**Assigned task**
Copy word for word, please, the lines of the entries below running from the one containing "orthorhombic ScInO3, No." to the one containing "hexagonal HfGa, No.", both ends included.

----- Data for this task -----

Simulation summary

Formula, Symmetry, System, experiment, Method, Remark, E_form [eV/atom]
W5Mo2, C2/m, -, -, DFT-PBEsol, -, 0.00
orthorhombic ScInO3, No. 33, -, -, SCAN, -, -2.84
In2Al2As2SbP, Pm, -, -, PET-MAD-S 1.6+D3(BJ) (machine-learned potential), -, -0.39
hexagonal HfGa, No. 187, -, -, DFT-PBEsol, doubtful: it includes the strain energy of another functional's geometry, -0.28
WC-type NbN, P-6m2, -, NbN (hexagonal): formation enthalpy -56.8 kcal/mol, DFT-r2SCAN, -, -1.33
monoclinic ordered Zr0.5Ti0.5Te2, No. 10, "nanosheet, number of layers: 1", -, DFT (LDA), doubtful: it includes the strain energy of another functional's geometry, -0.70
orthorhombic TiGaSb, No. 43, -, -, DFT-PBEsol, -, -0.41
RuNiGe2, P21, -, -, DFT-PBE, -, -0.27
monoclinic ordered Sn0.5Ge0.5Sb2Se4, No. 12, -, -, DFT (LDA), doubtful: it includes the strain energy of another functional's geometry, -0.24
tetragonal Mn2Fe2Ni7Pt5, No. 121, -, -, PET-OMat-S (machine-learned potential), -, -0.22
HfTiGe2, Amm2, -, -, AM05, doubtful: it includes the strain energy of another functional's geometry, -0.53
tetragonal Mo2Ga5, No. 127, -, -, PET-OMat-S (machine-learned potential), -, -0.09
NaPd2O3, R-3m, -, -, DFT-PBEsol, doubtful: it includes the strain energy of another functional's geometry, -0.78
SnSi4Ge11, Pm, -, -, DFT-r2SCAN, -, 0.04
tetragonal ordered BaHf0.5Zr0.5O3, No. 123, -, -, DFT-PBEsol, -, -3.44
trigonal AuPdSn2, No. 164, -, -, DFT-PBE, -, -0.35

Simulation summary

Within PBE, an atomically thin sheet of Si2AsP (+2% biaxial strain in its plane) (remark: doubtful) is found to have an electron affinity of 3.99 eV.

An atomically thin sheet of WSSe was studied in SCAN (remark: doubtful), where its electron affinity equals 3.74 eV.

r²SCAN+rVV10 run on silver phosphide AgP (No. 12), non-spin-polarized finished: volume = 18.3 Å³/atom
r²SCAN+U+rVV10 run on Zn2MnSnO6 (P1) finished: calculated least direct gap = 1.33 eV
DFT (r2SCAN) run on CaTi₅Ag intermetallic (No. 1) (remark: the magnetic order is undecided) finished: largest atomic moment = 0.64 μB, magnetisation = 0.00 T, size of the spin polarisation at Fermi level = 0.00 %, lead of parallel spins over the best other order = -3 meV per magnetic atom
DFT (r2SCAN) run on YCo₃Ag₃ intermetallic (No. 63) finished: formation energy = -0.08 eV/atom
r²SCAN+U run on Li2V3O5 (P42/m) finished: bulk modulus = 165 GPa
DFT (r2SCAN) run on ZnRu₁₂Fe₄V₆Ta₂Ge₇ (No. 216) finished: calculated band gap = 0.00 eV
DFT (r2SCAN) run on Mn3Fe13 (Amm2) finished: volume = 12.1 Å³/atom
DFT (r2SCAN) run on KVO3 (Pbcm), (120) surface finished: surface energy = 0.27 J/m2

-----
----- Data for this task -----

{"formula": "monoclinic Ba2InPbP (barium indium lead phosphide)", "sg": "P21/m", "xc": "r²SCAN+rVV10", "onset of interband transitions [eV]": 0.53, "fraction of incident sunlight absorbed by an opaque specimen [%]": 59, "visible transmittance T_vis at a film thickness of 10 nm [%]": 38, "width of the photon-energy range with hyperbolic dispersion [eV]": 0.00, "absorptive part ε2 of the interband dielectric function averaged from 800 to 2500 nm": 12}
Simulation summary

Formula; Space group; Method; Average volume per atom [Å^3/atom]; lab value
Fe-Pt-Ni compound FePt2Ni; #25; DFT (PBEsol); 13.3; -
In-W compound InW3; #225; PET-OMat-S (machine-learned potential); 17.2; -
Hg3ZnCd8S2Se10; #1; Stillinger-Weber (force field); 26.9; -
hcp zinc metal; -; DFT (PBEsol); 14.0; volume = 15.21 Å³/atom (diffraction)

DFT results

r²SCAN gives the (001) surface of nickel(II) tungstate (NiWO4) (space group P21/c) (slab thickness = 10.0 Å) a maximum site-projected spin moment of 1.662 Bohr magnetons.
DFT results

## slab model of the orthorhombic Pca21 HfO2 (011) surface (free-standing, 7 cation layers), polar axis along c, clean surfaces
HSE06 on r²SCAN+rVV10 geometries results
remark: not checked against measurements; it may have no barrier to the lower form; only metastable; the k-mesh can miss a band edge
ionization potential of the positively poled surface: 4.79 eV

-----

**Task answer**
orthorhombic ScInO3, No. 33, -, -, SCAN, -, -2.84
In2Al2As2SbP, Pm, -, -, PET-MAD-S 1.6+D3(BJ) (machine-learned potential), -, -0.39
hexagonal HfGa, No. 187, -, -, DFT-PBEsol, doubtful: it includes the strain energy of another functional's geometry, -0.28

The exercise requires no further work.